Opened 18 months ago

Closed 18 months ago

Last modified 18 months ago

#12939 closed Bug report (rejected)

Active Filetransfer terminated after TCP Window Size 0 reply

Reported by: agowa Owned by:
Priority: normal Component: FileZilla Client
Keywords: tcp window size zero reset Cc: agowa
Component version: 3.64.0 Operating system type: Windows
Operating system version: Windows 11 (build 25393), 64-bit edition

Description

Steps to reproduce

  1. Upload a large file (I tried a 1 TiB file) to a proftpd server with "slow" disks using default settings in active mode.
  2. Once all disk caches on the server are filled (which happened always somewhere around 12 GiB) and the server has to sync the data to disk, it'll set the TCP Window Size to 0 while the data is written and synced.
  3. After that, it'll increase the window size again to continue the transfer.

Expected behavior

FileZilla should consider this an active connection (as long as the tcp window size probes are still ACked ofc), report a 0 byte/s current transfer speed, and continue normally once the window size has been increased again.

Current behavior

FileZilla terminates the file transfer with the reason "connection timed out", probably because of oversight within the timeout logic. It probably only checks for 0 bytes/s transferred instead of also checking if the TCP connection is still alive and only set to a window size of 0.
Funnily FileZilla tries to restart the connection but then fails because the temporary ".in.*" file still exists (A 2nd bug, or do we hit some kind of edge case here?)
Also noteworthy, the retry setting was set to 5, but FileZilla did only one automatic retry and then failed the transfer. Also, the 10-second delay between retries was not honored here, as the retry happened instantly after the reset was sent to the server.
And also noteworthy is that FileZilla will delete the partial upload from the server once it failed the transfer...

Workaround

Go into the options and set the timeout to 0.

But this has still undesirable side effects like no timeouts are detected anymore and the transfer will therefore get stuck completely once an actual timeout happens.

(Admittedly, another workaround is to set the delay kinda high to 5 minutes or so, but even though it would work for this connection, it'll unnecessarily slow down other transfers to different servers and also not correctly detect the connection state. It'd only work if the server manages to sync and accept data again within 5 minutes.)

Proposed fix

1st Add a TCP connection state check into the timeout detection logic (not a timeout if still packages are exchanged, see screenshot for example connection)
2nd And (maybe) add an additional option within the connection timeout section for backward compatibility like "☑️ treat a Zero TCP Window Size as timed out" with a default value of being unchecked (Enabling this option will result in the current behavior again).
3rd (purely visual), fix the connection speed that is shown in the UI, currently it never shows 0, not even if "Display momentary transfer speed instead of average speed" is enabled.
4th If the reconnect logic triggers a reset of an active file transfer, it should expect the temporary ".in.*" file already be present and automatically resume it instead of failing the transfer because it already exists. (My default file exists action is set to "Ask for action" btw, but it also didn't ask, it just failed the (unnecessarily triggered) retry)
5th honor the reconnect settings also for automatic reconnects (amount and delay in-between).

Attachments (2)

▸ Exercise prompt
According to the FileZilla bug report, at around what amount of uploaded data were the server's disk caches always filled?

▸ Records supplied
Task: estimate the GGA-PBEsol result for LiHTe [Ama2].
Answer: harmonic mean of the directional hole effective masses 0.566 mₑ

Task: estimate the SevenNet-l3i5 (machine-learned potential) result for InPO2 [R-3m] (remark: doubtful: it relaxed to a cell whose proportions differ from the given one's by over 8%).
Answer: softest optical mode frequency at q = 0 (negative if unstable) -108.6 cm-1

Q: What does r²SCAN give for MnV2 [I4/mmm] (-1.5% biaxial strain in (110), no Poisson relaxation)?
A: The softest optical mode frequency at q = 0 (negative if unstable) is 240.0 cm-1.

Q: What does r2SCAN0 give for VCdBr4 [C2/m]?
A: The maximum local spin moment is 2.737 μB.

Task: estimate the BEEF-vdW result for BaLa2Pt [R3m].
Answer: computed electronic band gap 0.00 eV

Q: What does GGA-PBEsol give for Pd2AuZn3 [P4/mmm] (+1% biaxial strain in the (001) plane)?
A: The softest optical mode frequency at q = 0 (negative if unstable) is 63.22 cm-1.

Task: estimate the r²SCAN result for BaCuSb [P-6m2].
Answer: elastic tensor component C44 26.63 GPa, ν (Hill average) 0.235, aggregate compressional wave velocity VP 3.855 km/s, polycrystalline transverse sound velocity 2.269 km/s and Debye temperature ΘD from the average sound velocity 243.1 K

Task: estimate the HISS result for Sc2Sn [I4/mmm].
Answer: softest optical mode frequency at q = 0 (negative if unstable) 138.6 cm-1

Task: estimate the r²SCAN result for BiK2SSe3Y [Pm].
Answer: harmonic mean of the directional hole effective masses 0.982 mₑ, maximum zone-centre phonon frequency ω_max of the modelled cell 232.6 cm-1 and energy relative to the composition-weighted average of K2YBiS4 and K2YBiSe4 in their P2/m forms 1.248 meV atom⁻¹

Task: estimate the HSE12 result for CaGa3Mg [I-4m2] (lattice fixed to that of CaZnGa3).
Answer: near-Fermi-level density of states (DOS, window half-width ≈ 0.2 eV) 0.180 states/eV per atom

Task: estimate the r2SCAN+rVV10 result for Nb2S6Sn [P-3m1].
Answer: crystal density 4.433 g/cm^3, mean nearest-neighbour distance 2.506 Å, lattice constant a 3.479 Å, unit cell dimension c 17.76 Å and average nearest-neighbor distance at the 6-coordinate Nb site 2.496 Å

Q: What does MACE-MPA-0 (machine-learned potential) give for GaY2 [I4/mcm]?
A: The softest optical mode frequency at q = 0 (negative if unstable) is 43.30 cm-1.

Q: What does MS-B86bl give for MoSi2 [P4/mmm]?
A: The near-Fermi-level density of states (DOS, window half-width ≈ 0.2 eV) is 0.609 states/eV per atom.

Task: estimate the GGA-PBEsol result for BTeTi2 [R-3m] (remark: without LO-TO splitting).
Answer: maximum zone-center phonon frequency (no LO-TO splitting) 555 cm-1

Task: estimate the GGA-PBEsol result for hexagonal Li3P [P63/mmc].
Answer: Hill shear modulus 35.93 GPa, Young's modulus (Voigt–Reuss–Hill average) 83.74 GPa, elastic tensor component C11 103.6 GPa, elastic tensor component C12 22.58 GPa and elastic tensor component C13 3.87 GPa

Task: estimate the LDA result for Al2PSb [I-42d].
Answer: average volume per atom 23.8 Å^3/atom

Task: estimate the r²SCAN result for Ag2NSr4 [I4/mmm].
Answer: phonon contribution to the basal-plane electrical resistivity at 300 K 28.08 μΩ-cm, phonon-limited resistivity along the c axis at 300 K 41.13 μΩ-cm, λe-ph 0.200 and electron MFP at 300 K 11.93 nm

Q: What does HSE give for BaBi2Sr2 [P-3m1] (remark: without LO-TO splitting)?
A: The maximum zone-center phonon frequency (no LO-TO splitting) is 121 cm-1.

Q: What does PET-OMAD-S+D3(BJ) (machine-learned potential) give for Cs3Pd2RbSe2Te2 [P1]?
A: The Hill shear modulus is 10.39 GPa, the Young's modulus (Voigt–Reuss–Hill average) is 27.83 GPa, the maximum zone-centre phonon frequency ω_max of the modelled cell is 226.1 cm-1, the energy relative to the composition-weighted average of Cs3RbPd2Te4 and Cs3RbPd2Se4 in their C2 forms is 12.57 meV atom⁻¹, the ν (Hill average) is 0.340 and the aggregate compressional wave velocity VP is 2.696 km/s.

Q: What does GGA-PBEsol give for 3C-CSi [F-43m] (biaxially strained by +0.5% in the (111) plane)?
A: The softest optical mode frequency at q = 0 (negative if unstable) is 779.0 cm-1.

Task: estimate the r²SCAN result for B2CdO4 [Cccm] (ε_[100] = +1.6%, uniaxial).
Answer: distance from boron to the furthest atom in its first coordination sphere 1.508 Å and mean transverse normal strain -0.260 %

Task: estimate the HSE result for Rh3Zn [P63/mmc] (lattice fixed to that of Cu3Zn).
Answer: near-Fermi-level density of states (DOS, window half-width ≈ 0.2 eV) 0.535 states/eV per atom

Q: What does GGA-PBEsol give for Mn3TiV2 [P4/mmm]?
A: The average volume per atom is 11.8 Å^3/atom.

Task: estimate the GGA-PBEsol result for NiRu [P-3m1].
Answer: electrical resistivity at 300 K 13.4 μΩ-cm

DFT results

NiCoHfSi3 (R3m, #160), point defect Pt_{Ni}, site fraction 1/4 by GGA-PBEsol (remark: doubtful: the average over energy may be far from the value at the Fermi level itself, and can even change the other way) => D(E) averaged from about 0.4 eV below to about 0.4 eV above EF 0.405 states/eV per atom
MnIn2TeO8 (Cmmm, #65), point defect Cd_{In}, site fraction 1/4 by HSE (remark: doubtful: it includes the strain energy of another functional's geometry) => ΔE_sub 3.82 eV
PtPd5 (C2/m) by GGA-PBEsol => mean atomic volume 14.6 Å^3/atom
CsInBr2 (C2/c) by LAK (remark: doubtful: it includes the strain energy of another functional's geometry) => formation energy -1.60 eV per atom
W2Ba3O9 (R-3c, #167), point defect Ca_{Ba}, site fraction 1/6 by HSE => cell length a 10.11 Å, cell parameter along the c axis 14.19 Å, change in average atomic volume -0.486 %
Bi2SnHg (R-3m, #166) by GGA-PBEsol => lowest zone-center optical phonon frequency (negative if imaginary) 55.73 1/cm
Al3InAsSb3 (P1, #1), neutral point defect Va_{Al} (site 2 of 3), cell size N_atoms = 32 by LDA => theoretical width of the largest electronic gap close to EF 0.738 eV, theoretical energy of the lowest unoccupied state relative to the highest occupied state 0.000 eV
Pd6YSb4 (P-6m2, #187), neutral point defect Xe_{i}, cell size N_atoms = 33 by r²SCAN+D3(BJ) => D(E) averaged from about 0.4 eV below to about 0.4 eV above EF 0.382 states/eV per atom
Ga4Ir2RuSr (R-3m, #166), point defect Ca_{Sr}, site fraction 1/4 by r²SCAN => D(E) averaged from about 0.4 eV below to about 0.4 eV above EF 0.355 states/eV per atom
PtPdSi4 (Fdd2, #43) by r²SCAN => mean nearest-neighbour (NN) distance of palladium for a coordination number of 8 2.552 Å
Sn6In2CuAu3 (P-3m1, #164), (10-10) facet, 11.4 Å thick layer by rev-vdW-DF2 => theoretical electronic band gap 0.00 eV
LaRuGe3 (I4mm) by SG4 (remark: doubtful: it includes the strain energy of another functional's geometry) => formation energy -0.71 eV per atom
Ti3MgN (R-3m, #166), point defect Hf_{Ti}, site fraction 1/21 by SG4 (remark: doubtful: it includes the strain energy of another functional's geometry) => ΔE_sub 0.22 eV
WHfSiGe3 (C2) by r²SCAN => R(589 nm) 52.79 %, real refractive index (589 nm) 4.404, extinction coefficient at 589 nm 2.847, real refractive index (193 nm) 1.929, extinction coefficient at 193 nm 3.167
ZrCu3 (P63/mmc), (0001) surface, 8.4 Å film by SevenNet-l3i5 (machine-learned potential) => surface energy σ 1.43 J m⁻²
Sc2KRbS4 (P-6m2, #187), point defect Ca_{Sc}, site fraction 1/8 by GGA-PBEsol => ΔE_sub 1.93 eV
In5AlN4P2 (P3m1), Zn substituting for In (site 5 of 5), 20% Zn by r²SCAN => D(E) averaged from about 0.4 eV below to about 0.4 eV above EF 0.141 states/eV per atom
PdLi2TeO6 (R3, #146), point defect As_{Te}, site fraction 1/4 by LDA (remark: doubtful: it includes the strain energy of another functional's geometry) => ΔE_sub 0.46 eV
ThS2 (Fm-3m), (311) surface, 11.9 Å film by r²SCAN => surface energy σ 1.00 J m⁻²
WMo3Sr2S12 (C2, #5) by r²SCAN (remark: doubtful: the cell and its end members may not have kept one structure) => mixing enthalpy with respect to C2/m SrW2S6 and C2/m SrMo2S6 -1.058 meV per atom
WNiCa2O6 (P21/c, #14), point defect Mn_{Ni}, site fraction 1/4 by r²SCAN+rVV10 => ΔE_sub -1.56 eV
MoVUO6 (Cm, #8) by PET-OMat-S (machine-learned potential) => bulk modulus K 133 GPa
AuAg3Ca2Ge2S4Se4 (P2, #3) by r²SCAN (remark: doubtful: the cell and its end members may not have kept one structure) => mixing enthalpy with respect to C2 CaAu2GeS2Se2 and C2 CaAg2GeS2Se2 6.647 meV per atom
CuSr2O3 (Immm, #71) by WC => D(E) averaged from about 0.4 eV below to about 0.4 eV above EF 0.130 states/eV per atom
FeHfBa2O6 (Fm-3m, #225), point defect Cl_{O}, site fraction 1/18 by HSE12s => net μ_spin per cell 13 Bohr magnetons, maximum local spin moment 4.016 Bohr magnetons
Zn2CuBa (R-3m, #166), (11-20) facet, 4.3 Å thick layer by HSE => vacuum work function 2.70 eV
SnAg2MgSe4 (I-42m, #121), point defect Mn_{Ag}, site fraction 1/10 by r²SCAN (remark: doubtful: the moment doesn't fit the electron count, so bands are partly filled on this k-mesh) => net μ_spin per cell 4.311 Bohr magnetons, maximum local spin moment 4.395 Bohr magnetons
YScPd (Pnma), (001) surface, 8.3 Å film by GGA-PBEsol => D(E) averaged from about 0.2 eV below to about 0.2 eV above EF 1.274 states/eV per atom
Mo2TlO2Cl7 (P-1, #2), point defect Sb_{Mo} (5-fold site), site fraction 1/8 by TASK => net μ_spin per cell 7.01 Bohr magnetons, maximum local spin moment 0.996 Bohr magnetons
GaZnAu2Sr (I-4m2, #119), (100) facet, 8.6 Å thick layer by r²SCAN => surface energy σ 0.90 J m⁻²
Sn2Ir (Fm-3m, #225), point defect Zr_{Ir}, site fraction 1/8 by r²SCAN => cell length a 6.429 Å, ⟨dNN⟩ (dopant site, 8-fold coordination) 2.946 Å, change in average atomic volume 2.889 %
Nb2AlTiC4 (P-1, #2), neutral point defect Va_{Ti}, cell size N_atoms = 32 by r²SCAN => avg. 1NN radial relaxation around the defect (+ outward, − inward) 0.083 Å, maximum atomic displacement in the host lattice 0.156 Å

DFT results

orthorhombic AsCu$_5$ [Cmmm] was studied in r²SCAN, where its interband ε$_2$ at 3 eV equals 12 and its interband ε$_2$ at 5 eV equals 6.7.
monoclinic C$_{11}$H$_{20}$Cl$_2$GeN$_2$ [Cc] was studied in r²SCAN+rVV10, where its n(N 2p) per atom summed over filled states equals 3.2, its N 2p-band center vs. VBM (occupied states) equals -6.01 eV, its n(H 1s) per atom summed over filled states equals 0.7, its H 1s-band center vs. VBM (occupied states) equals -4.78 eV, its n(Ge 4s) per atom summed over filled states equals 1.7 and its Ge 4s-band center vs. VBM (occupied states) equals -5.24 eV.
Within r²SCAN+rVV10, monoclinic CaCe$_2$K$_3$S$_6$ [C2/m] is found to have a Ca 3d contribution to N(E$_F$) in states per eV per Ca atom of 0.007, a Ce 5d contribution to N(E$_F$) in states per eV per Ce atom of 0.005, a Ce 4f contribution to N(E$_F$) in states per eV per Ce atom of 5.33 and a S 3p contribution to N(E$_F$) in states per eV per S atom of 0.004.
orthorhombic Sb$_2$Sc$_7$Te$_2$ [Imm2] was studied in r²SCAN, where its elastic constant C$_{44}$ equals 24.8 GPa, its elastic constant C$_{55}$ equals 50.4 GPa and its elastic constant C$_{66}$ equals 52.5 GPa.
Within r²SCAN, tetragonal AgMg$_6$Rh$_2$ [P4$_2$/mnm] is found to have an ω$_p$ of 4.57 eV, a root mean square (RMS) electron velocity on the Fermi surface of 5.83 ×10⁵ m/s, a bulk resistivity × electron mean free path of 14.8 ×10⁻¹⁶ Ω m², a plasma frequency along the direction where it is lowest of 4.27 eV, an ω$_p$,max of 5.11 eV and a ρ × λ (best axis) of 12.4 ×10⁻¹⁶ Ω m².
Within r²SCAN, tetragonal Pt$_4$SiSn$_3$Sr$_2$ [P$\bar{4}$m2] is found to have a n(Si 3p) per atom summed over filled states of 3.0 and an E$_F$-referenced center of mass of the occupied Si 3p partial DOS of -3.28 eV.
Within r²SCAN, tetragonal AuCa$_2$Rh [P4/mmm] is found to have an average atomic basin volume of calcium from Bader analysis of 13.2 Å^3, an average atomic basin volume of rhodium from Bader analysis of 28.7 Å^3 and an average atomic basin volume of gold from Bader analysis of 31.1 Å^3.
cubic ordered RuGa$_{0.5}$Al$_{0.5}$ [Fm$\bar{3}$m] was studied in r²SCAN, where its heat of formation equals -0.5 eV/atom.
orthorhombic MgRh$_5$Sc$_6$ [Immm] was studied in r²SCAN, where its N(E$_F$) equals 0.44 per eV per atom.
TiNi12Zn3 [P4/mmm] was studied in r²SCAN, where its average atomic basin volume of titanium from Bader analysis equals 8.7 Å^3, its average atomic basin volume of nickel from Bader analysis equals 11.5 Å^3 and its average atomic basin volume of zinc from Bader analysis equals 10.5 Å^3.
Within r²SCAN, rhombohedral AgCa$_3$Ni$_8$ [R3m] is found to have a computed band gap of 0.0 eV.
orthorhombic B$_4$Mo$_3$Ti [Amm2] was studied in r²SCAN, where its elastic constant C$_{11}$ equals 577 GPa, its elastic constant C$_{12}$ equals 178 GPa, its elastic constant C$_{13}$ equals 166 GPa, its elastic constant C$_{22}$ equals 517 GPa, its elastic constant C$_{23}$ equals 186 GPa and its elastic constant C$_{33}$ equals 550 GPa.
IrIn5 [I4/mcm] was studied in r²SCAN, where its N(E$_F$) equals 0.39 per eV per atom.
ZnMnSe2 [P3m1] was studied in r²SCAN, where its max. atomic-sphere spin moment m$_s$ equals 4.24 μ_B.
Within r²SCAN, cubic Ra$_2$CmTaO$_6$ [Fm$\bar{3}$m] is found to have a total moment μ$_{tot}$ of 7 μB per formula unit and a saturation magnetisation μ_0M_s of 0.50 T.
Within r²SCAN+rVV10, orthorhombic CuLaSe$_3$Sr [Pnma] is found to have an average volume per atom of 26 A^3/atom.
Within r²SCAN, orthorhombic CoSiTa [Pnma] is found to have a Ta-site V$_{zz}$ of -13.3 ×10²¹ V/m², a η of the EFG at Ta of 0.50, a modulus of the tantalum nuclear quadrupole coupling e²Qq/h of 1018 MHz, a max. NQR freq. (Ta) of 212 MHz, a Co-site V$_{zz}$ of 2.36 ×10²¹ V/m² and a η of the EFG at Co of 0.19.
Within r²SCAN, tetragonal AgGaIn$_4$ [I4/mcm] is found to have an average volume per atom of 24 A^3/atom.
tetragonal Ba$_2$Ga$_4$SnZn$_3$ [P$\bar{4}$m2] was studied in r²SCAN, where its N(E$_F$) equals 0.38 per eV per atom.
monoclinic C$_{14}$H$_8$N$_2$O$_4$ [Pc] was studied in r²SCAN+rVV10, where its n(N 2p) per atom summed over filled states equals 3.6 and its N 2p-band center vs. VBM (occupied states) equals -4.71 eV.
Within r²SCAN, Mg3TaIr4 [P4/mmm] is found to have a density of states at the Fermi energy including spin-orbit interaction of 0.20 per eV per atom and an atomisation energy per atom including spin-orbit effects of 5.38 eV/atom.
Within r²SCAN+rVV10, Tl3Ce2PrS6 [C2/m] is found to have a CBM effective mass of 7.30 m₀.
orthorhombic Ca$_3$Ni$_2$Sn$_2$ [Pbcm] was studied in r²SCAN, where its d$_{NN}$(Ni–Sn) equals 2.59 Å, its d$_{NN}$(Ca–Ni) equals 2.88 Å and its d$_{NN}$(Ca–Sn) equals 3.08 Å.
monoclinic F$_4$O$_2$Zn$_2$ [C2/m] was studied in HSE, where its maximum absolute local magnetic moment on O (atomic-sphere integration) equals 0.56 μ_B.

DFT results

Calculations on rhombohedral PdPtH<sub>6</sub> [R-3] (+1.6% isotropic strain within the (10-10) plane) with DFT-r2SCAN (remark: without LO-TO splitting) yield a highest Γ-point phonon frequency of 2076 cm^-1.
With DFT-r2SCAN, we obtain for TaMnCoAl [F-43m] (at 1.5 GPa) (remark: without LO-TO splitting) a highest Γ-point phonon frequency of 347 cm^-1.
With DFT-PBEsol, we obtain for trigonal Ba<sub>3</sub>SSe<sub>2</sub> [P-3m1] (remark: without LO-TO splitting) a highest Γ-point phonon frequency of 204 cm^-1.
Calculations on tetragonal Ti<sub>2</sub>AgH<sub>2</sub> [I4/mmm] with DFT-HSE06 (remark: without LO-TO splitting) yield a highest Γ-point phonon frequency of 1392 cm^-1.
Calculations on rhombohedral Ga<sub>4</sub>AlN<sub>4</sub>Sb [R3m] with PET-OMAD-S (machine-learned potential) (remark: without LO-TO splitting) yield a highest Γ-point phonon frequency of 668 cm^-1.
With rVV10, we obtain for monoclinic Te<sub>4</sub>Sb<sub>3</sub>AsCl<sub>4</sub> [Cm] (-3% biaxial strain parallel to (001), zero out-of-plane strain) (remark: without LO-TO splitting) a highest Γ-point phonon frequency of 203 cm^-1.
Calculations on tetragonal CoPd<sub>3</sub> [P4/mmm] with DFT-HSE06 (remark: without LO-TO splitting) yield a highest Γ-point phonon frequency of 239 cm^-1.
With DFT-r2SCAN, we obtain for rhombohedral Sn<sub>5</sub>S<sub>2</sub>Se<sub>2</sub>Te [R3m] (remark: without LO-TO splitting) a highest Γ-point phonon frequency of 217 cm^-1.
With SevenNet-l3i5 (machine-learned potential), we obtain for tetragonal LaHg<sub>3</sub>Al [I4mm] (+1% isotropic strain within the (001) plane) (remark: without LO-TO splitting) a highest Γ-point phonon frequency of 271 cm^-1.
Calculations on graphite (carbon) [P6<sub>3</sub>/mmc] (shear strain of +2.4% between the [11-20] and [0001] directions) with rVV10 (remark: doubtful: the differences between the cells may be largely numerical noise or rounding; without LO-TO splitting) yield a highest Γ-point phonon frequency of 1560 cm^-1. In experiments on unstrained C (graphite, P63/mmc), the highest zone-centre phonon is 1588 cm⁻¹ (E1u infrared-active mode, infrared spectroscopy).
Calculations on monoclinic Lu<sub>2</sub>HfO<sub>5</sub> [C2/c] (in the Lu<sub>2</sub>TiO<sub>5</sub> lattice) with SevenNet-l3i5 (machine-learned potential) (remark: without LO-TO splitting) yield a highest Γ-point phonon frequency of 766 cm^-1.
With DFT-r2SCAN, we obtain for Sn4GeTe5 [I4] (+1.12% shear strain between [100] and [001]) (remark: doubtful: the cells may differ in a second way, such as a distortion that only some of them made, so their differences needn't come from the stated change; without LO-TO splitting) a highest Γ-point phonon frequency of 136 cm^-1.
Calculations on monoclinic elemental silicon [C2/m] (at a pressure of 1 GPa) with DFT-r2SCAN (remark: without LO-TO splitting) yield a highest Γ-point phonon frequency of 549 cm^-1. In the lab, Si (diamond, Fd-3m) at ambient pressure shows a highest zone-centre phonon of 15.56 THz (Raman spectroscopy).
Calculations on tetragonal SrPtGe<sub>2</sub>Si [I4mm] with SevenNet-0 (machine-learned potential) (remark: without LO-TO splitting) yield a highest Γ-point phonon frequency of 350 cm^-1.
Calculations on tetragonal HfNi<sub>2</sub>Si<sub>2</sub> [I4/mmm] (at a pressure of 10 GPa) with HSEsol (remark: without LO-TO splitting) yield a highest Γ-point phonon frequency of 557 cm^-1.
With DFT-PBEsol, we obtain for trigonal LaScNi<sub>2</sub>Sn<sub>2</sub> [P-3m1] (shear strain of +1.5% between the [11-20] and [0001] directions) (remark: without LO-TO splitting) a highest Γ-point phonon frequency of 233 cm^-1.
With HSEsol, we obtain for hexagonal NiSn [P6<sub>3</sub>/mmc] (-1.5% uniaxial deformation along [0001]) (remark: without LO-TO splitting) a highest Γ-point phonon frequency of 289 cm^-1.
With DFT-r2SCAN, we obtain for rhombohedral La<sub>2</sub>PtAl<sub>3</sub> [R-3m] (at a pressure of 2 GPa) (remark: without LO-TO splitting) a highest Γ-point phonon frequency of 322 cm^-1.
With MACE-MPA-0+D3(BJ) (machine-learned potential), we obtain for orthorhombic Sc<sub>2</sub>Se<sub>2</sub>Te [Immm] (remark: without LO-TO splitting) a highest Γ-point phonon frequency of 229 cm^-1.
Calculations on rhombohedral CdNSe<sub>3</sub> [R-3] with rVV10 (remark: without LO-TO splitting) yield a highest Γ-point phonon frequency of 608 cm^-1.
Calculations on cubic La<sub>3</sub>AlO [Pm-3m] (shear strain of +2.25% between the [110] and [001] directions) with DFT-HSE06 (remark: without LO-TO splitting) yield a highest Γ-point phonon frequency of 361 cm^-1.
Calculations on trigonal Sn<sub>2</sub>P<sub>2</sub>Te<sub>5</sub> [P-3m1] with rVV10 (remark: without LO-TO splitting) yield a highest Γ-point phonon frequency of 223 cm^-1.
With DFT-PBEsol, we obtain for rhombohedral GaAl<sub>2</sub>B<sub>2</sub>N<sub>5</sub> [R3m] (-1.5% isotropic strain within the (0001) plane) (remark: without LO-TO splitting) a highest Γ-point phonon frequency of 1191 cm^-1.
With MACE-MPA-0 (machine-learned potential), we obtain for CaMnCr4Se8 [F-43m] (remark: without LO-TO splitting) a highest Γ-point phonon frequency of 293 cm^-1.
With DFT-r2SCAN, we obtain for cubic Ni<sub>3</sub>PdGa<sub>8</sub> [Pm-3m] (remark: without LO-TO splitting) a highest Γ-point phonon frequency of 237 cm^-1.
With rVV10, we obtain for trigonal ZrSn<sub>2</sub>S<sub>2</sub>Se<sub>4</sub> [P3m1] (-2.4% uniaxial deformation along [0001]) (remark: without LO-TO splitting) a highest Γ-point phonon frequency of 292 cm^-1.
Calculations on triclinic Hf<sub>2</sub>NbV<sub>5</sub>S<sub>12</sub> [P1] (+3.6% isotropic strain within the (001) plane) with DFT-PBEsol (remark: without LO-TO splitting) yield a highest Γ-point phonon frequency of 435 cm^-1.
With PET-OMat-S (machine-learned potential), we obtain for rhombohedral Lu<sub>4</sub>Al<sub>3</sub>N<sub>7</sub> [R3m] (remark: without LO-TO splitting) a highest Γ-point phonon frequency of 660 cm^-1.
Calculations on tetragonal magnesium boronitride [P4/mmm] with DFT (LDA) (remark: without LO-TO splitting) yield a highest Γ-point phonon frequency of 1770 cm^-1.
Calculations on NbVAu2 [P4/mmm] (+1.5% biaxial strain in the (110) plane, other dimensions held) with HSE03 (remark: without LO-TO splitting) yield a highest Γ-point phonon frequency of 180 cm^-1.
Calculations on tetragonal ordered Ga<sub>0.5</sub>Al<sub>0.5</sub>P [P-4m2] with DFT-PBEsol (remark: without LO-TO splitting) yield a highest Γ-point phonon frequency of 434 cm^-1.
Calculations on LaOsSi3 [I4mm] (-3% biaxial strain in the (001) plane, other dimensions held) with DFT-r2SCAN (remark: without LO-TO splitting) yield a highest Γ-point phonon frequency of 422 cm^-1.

▸ Written answer
Somewhere around 12 GiB.